Ardbeg’s latest core range addition sure shook some things up. In one corner we have the influencers, praising the bottle no matter what. In the other corner we have the sceptics, grumpy and disappointed and wanting everybody to know.
We don’t really care what label is slapped onto us, but we are honest guys at all cost, so being called influencer makes us throw up a little bit. We just consider ourselves two small guys in a big pool of whisky lovers, trying to figure out what we do or don’t like in the ever expanding stream of whiskies.
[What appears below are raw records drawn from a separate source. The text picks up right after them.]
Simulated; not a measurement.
{"formula": "Zr4PS5", "space_group": "C2/m", "property": "relaxed structure and formation energy", "method": {"name": "r²SCAN", "program": "dft", "known_error": "On compounds other than oxides and halides in our tests, it missed measured formation enthalpies by 0.06 eV per atom and volumes by 1.6% on average. Its competing phases and elements may have used any of our builds. Put on one zero, their energies agreed within 0.13 meV per atom in nine of ten, but about one magnetic run in fifty ended in another state."}, "notes": ["A learned potential took the relaxation's first steps, and DFT finished it. No distortion of lower symmetry was looked for, except any that an order of spins or orbitals brings, so the crystal may be unstable against one.", "The hull is built from a list of measured and predicted phases of these elements, in the same method. Most of those were relaxed by a learned potential and then loosely by DFT, which in a few left the potential's cell as it was.", "In our tests the cohesive energies of 22 transition metals missed by 0.4 eV per atom on average, and a compound carries its elements' errors in proportion.", "The states at the Fermi level are averaged over about 0.1 eV.", "A label such as Zr1 counts that element's sites, in the structure's order.", "Our list of phases has no other structure of this formula, so none was compared."], "values": {"formation_energy_eV_per_atom": -1.76, "energy_above_hull_meV_per_atom": 25, "cohesive_energy_eV_per_atom": 5.85, "band_gap_eV": 0.0, "states_at_fermi_level_per_eV_per_atom": 0.39, "unenhanced_sommerfeld_coefficient_mJ_per_K2_per_mol_of_atoms": 0.91, "density_g_per_cm3": 4.36, "volume_Å3_per_atom": 21.18, "magnetic_order": "none", "dimensions_of_bonding": 3, "is_polar": false, "nearest_neighbours_Å": {"Zr–S": 2.55, "Zr–P": 2.57}, "neighbours": {"Zr1": "5 S (2 at 2.55, 1 at 2.59 and 2 at 2.64 Å) and 1 P at 2.58 Å [ZrS₅P octahedron]", "Zr2": "4 S (1 at 2.56, 2 at 2.64 and 1 at 2.65 Å) and 2 P at 2.57 Å [ZrS₄P₂ octahedron]", "P": "6 Zr (4 at 2.57 and 2 at 2.58 Å)", "S1": "4 Zr at 2.64 Å", "S2": "4 Zr (1 at 2.59, 2 at 2.64 and 1 at 2.65 Å)", "S3": "3 Zr (2 at 2.55 and 1 at 2.56 Å)"}, "shortest_distances_of_other_pairs_Å": {"Zr–Zr": 3.59}, "lowest_mixture_of_other_formulas": [{"formula": "Zr5S8", "space_group": "R-3m", "share_of_atoms": 0.65, "formation_energy_eV_per_atom": -1.854, "structure_is_by_analogy": true}, {"formula": "ZrP", "space_group": "P6_3/mmc", "share_of_atoms": 0.2, "formation_energy_eV_per_atom": -1.557, "structure_is_from": "the Materials Project"}, {"formula": "ZrS2", "space_group": "P-3m1", "share_of_atoms": 0.15, "formation_energy_eV_per_atom": -1.793, "structure_is_from": "the Materials Project"}], "energy_above_that_mixture_meV_per_atom": 25}, "structure": {"cell": {"a": 15.963, "b": 3.687, "c": 7.369, "beta": 102.45}, "sites": [["Zr", "4i", 0.1653, 0, 0.0869], ["Zr", "4i", 0.499, 0, 0.7563], ["P", "2a", 0, 0, 0], ["S", "2c", 0, 0, 0.5], ["S", "4i", 0.3313, 0, 0.1687], ["S", "4i", 0.3348, 0, 0.6742]], "relaxed_in": "r²SCAN", "before_relaxation": {"source": "a calculated one from the Alexandria database", "space_group": "C2/m", "cell": {"a": 16.012, "b": 3.689, "c": 7.411, "beta": 102.02}, "sites": [["Zr", "4i", 0.165, 0, 0.084], ["Zr", "4i", 0.4992, 0, 0.7569], ["P", "2a", 0, 0, 0], ["S", "2c", 0, 0, 0.5], ["S", "4i", 0.331, 0, 0.1716], ["S", "4i", 0.3351, 0, 0.6761]]}}, "notes_on_the_results": {"notes": ["Through its 1 P and 5 S, Zr1 shares edges with 8 Zr, and corners with 2 Zr (Zr–P/S–Zr 179 to 180°). Through its 2 P and 4 S, Zr2 shares edges with 8 Zr, and corners with 5 Zr (Zr–P/S–Zr 179 to 180°).", "The formation energy is relative to ω-Zr (lower in r²SCAN than its usual form), black P (measured enthalpies usually start from red P or else from white P, which lies higher) and orthorhombic S₈.", "The relaxed crystal is itself among the listed phases, one from Alexandria.", "No lower state came from starting with parallel spins."]}, "run_times": {"relaxation_and_ground_state": ["The learned potential PET-MAD, first guess at the structure, which DFT may not use (10 atoms): 14 s on 4 vCPUs (AMD EPYC).", "r²SCAN single point, 2 runs (10 atoms): 14 s (160 k-points, light settings) and 19 s (60 k-points, spin-polarised) on 4 vCPUs (AMD EPYC).", "r²SCAN single point, 3 runs (10 atoms): from 10 s to 10 s (both of those: 160 k-points, spin-polarised, light settings) on 16 vCPUs (AMD EPYC), summing to 30 s.", "r²SCAN relaxation, 2 runs (10 atoms): 13 s (200 k-points, 6 steps) and 20 s (450 k-points, 5 steps) on 16 vCPUs (AMD EPYC).", "r²SCAN single point with band energies (10 atoms, 240 k-points, bands at 282 k-points): 11 s on 16 vCPUs (AMD EPYC).", "Together these used 23 vCPU-minutes."]}}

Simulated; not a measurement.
{"formula": "Pd2Cu", "space_group": "P6_3/mmc", "property": "relaxed structure and formation energy", "method": {"name": "r²SCAN", "program": "dft", "known_error": "On alloys and other crystals with few anions or none in our tests, it missed measured formation enthalpies by 0.05 eV per atom and volumes by 1.5% on average. Its competing phases and elements may have used any of our builds. Put on one zero, their energies agreed within 0.13 meV per atom in nine of ten, but about one magnetic run in fifty ended in another state."}, "notes": ["A learned potential took the relaxation's first steps, and DFT finished it. No distortion of lower symmetry was looked for, except any that an order of spins or orbitals brings, so the crystal may be unstable against one.", "The hull is built from a list of measured and predicted phases of these elements, in the same method. Most of those were relaxed by a learned potential and then loosely by DFT, which in a few left the potential's cell as it was.", "In our tests the cohesive energies of 22 transition metals missed by 0.4 eV per atom on average, and a compound carries its elements' errors in proportion.", "The states at the Fermi level are averaged over about 0.1 eV.", "A label such as Pd1 counts that element's sites, in the structure's order.", "The formation energy is relative to fcc Pd (ferromagnetic in r²SCAN, unlike the real metal; the moments lower that metal by about 10 meV per Pd atom) and fcc Cu.", "This is the lowest state found from seven collinear starts."], "structure": {"cell": {"a": 4.317, "c": 5.203}, "sites": [["Pd", "2a", 0, 0, 0], ["Pd", "2c", "1/3", "2/3", 0.25], ["Cu", "2d", "1/3", "2/3", 0.75]], "relaxed_in": "r²SCAN", "before_relaxation": {"source": "a calculated one from the Open Quantum Materials Database", "space_group": "P6_3/mmc", "cell": {"a": 4.357, "c": 5.256}, "sites": [["Pd", "2a", 0, 0, 0], ["Pd", "2c", "1/3", "2/3", 0.25], ["Cu", "2d", "1/3", "2/3", 0.75]]}}, "values": {"formation_energy_eV_per_atom": -0.015, "energy_above_hull_meV_per_atom": 67, "cohesive_energy_eV_per_atom": 4.05, "band_gap_eV": 0.0, "states_at_fermi_level_per_eV_per_atom": 1.15, "unenhanced_sommerfeld_coefficient_mJ_per_K2_per_mol_of_atoms": 2.7, "density_g_per_cm3": 10.93, "volume_Å3_per_atom": 13.99, "magnetic_order": "none", "dimensions_of_bonding": 3, "is_polar": false, "nearest_neighbours_Å": {"Pd–Cu": 2.49, "Pd–Pd": 2.6}, "neighbours": {"Pd1": "8 Pd (2 at 2.60 and 6 at 2.81 Å) and 6 Cu at 2.81 Å", "Pd2": "5 Cu (3 at 2.49 and 2 at 2.60 Å) and 6 Pd at 2.81 Å", "Cu": "11 Pd (3 at 2.49, 2 at 2.60 and 6 at 2.81 Å)"}, "shortest_distances_of_other_pairs_Å": {"Cu–Cu": 3.6}, "lowest_mixture_of_other_formulas": [{"formula": "PdCu", "space_group": "Pm-3m", "share_of_atoms": 0.667, "formation_energy_eV_per_atom": -0.124, "structure_is_from": "the Materials Project"}, {"formula": "Pd", "share_of_atoms": 0.333}], "energy_above_that_mixture_meV_per_atom": 67}, "notes_on_the_results": {"notes": ["Another structure of this formula, one from Alexandria in space group I4/mmm, lies 66 meV per atom below the crystal. That structure has a formation energy of −0.081 eV per atom and 13.8 Å³ per atom, and is listed with 3 atoms in its primitive cell. On its own mesh of k-points, that structure's gap is zero in r²SCAN."]}, "run_times": {"relaxation_and_ground_state": ["The learned potential PET-MAD, first guess at the structure, which DFT may not use (6 atoms): 14 s on 4 vCPUs (AMD EPYC).", "r²SCAN single point, 13 runs: from 6 s (6 atoms, 448 k-points, light settings) to 47 s (12 atoms, 224 k-points, spin-polarised, light settings) on 4 vCPUs (Intel Xeon), summing to 4.2 min.", "r²SCAN relaxation (6 atoms, 567 k-points, 5 steps): 13 s on 4 vCPUs (Intel Xeon).", "r²SCAN relaxation (6 atoms, 1,440 k-points, 5 steps): 14 s on 16 vCPUs (Intel Xeon).", "r²SCAN single point with band energies (6 atoms, 648 k-points, bands at 209 k-points): 18 s on 4 vCPUs (Intel Xeon).", "Together these used 23 vCPU-minutes."]}}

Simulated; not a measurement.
{"formula": "Y3Mg3PtGa2", "space_group": "P-62m", "property": "relaxed structure and formation energy", "method": {"name": "r²SCAN", "program": "dft", "known_error": "On alloys and other crystals with few anions or none in our tests, it missed measured formation enthalpies by 0.05 eV per atom and volumes by 1.5% on average. Its competing phases and elements may have used one too. Put on one zero, their energies agreed within 0.13 meV per atom in nine of ten, but about one magnetic run in fifty ended in another state."}, "notes": ["A learned potential took the relaxation's first steps, and DFT finished it. No distortion of lower symmetry was looked for, except any that an order of spins or orbitals brings, so the crystal may be unstable against one.", "The values with spin–orbit coupling rest on a further run, with no atom moved. All the others leave it out.", "The hull is built from a list of measured and predicted phases of these elements, in the same method. Most of those were relaxed by a learned potential and then loosely by DFT, which in a few left the potential's cell as it was.", "In our tests the cohesive energies of 22 transition metals missed by 0.4 eV per atom on average, and a compound carries its elements' errors in proportion.", "The states at the Fermi level are averaged over about 0.1 eV.", "The formation energy is relative to hcp Y (ferromagnetic in r²SCAN, unlike the real metal; the moments lower that metal by about 40 meV per Y atom), hcp Mg, fcc Pt and α-Ga.", "Our list of phases has no other structure of this formula, so none was compared."], "values": {"formation_energy_eV_per_atom": -0.728, "energy_above_hull_meV_per_atom": 0, "cohesive_energy_eV_per_atom": 3.93, "band_gap_eV": 0.0, "states_at_fermi_level_per_eV_per_atom": 0.56, "unenhanced_sommerfeld_coefficient_mJ_per_K2_per_mol_of_atoms": 1.32, "density_g_per_cm3": 5.62, "volume_Å3_per_atom": 22.12, "magnetic_order": "none", "formation_energy_with_spin_orbit_eV_per_atom": -0.724, "band_gap_with_spin_orbit_eV": 0.0, "states_at_fermi_level_with_spin_orbit_per_eV_per_atom": 0.56, "dimensions_of_bonding": 3, "is_polar": false, "nearest_neighbours_Å": {"Mg–Pt": 2.77, "Mg–Ga": 2.84, "Y–Pt": 3.0}, "neighbours": {"Y": "1 Pt at 3.00 Å, 4 Ga at 3.08 Å and 6 Mg (2 at 3.34 and 4 at 3.39 Å)", "Mg": "2 Pt at 2.77 Å, 2 Ga at 2.84 Å, 2 Mg at 3.02 Å and 6 Y (2 at 3.34 and 4 at 3.39 Å)", "Pt": "6 Mg at 2.77 Å and 3 Y at 3.00 Å", "Ga": "3 Mg at 2.84 Å and 6 Y at 3.08 Å"}, "shortest_distances_of_other_pairs_Å": {"Y–Y": 3.82}, "lowest_mixture_of_other_formulas": [{"formula": "YMgGa", "space_group": "P-62m", "share_of_atoms": 0.667, "formation_energy_eV_per_atom": -0.58, "structure_is_from": "the Materials Project"}, {"formula": "YMgPt", "space_group": "Pnma", "share_of_atoms": 0.333, "formation_energy_eV_per_atom": -1.016, "structure_is_from": "our own calculations"}], "energy_above_that_mixture_meV_per_atom": -3}, "structure": {"cell": {"a": 7.302, "c": 4.31}, "sites": [["Y", "3f", 0.4115, 0, 0], ["Mg", "3g", 0.7613, 0, 0.5], ["Pt", "1a", 0, 0, 0], ["Ga", "2d", "1/3", "2/3", 0.5]], "relaxed_in": "r²SCAN", "before_relaxation": {"source": "a calculated one from the Open Quantum Materials Database", "space_group": "P-62m", "cell": {"a": 7.331, "c": 4.303}, "sites": [["Y", "3f", 0.4106, 0, 0], ["Mg", "3g", 0.7603, 0, 0.5], ["Pt", "1a", 0, 0, 0], ["Ga", "2d", "1/3", "2/3", 0.5]]}}, "notes_on_the_results": {"notes": ["The relaxed crystal is itself among the listed phases, one from OQMD.", "No lower state came from starting with parallel or opposed spins."]}, "run_times": {"relaxation_and_ground_state": ["The learned potential PET-MAD, first guess at the structure, which DFT may not use (9 atoms): 22 s on 4 vCPUs (AMD EPYC).", "r²SCAN single point, 9 runs: from 13 s (9 atoms, 288 k-points, light settings) to 41 s (18 atoms, 100 k-points, spin-polarised, light settings) on 4 vCPUs (AMD EPYC), summing to 3.6 min.", "r²SCAN single point, 3 runs (18 atoms, 144 k-points, spin-polarised, light settings): 31 to 39 s each on 16 vCPUs (AMD EPYC), summing to 1.7 min.", "r²SCAN relaxation (9 atoms, 225 k-points, 4 steps): 17 s on 4 vCPUs (AMD EPYC).", "r²SCAN single point with band energies (9 atoms, 324 k-points, bands at 116 k-points): 10 s on 16 vCPUs (AMD EPYC).", "r²SCAN single point with density of states (9 atoms, 112 k-points, 896-point k-mesh for the density of states): 19 s on 4 vCPUs (AMD EPYC).", "r²SCAN+SOC single point with density of states (9 atoms, 112 k-points, 896-point k-mesh for the density of states): 33 s on 16 vCPUs (Intel Xeon).", "Together these used 57 vCPU-minutes."]}}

What we consider a good whisky, might be considered a bad one for others, or the other way around. We taste, we write down and we share the experience. We try to do this without pushing the reader too much into a corner. Heck, even Dion and I have very different preferences from time to time, and we respect each other’s views.
It’s really funny, with some bottles we switched our opinions. For example: I liked some at first, but not so much when the last drop escaped the bottle, and Dion bought another because he fell in love, while at first he couldn’t care less. So we make a good practice out of revisiting our opinions from time to time. And to be fair: the day that we really want to throw a whisky down the sink, is yet to come.
That being said, let’s have a look at this 5 year old Ardbeg. Our first sips were very promising, quite to our surprise. But being slightly doubtful about this outcome, we decided to hold off to the review until half the bottle was done. And there it is: this beastie had different outcomes in different pairings and situations.
The nose is really enjoyable, a fruit basket, fudge and quite tropical at first. But then a wild array of savoury flavours enter the nose: BBQ, mushrooms, peppers, onions, honey, dill, bacon, eggs and buttery corn. A coal damp to remind us: in our heads we’re on Islay right now.
The palate is creamy and sweet, with vanilla ice cream when entering the mouth. But it soon transforms into something ashy and spicy. Some onions made it from the nose onto the palate, but it seems like the bbq party is over. Or is it?
Here we go again: mushrooms, savoury ham, sweet fudge, mango and passion fruit, drying off into eucalyptus and rosemary. We would’ve liked the finish to last a while longer.
Bottled at 47.1% ABV and (most likely partially) matured on sherry casks, with a price that’s equal to its 10 year old brother, we must say that we find this a worthwhile addition to the cabinet. For once, or maybe twice. The palate and nose lack some punch, so the dram easily fades when paired with stronger whiskies. But in the right setting, it definitely manages to shine.